Partly, of course, this is because you can still see a movie there for just $3—a good deal if you’re going by yourself and a really good deal if you’re taking a date, or maybe a family of four or five, and you’d like to buy some popcorn and drinks.

But the appeal of Tempe Cinema isn’t just the price. No movie theater in the Valley is as offbeat, as much fun to visit, as Tempe Cinema, regardless of what’s playing.

The lobby of Tempe Cinema is a rotating mini-museum of wacky pop-culture exhibits, where visitors can see full sized figures of superheroes, aliens, Tolkien warriors or The Blues Brothers.

“I am always trying to add to the ambience by acquiring new pieces, changing out existing displays, and adding new characters brought to life by today’s cinematographers,” said Pollack.

These figures are the tip of the iceberg of Pollack’s immense museum of three-dimensional advertising figures, housed, along with collections of antique slot machines and other fascinating artifacts, in several private galleries in his Mesa offices. This jaw-dropping collection must surely be among the finest of its kind in the world.

During the holiday season there’s also a light show—“We hired a lighting designer who had done some work for Disney. There’s half a million lights, with animations everywhere.” Santa hangs out in the lobby, available for photos.

Because of this showmanship, Tempe Cinema has the sort of colorful, crazy atmosphere that makes movie going magical, especially for a kid. It makes for an antidote to the dreary functionality of many discount theaters, or even to the slick décor of many first-run houses.

“It’s all about an experience, it’s all about fun,” explains Pollack. “It’s all about making people feel like they’re home.”

It’s become something of a second home for Pollack and his wife Cheryl, too, who often spend their weekends watching movies or interacting with visitors.

“Now I do know how to sell you a ticket,” says Pollack, “and I can make popcorn. I’ve gotten pretty good at it.”

There was already a discount theater in the strip mall on the southeast corner of McClintock and Elliot back when Pollack first acquired the property.

“We were buying the shopping center, and while we were in escrow, we found out that the theater was about to close.”

Pollack’s first lesson in the movie theater business is that movie theaters have sloped floors. “With 25,000 feet of sloped floors, you have a situation. What are you going to do with it?”

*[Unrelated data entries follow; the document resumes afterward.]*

# Neural-network predictions

Compound & Method & ΔG$_{seg}$ at grain boundaries [eV] \\
\hline
Se impurity in HCP Co at T = 900 K & ML-r2SCAN & -0.69 \\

Crystal, Symmetry, System, Functional, Solution enthalpy referenced to the pure solute element [eV]
hexagonal zirconium, "P63/mmc, no. 194", dilute limit of Fe doping, ML-r²SCAN, 1.05
hexagonal gallium, "P63/mmc, no. 194", dilute limit of Ag doping, ML-r²SCAN, 0.40
hexagonal indium, "P63/mmc, no. 194", dilute limit of Sb doping, ML-r²SCAN, 0.35
cubic vanadium, "I-43m, no. 217", dilute limit of Hf doping, ML-r²SCAN, 0.73
cubic palladium, "Fm-3m, no. 225", dilute limit of P doping, ML-r²SCAN, -0.94
Co, Im-3m, dilute Sn solute, ML-r²SCAN, 0.68
Ti, P63/mmc, dilute Ni solute, ML-r²SCAN, 0.26
bcc aluminum, -, dilute limit of Cu doping, ML-r²SCAN, -0.09
cubic iridium, "Fm-3m, no. 225", dilute limit of Cu doping, ML-r²SCAN, 0.48
hexagonal ruthenium, "P63/mmc, no. 194", dilute limit of Mg doping, ML-r²SCAN, 0.97
tetragonal tin, "I41/amd, no. 141", dilute limit of Zr doping, ML-r²SCAN, 0.24
fcc gold, -, dilute limit of Sc doping, ML-r²SCAN, -2.52
bcc tungsten, -, dilute limit of Mg doping, ML-r²SCAN, 1.34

To level the floors would have required pouring hundreds of thousands of dollars into a property for which, as Pollack notes, “I might still not have had a tenant.”

Pollack got creative.

“One night I had an idea.“It seemed like a great idea—downhill bowling! The next morning it didn’t seem like such a good idea.”

In the end, he says, especially after hearing from local people who didn’t want to see the theater close, Pollack decided to take a deep breath and try to run it himself, and Pollack Tempe Cinemas was born, or rather re-born.

More recently it’s gone through yet another re-vitalization. In 2014 Pollack invested about a million dollars in new digital projectors, new seats and other upgrades.

“I don’t believe we should ever sacrifice quality for price,” says Pollack.

“I’m going to give the visitors to my theater quality in everything for less.”

Even though Pollack Tempe Cinema isn’t, in itself, Pollack’s most lucrative business venture, its continued operation has business advantages, providing an anchor for a plaza that has become a lively destination, with businesses ranging from a top-notch Mexican restaurant (La Casa de Juana) to a comic book store, Thai and Italian food, desserts, etc., and more.

“If I had to rely on the movie income from the theater to eat, I’d be very thin,” admits Pollack, a San Jose native who specializes in refurbishing run-down old strip malls into snazzy new properties. “But none of my projects are about the money. It’s about making a positive difference in the community.”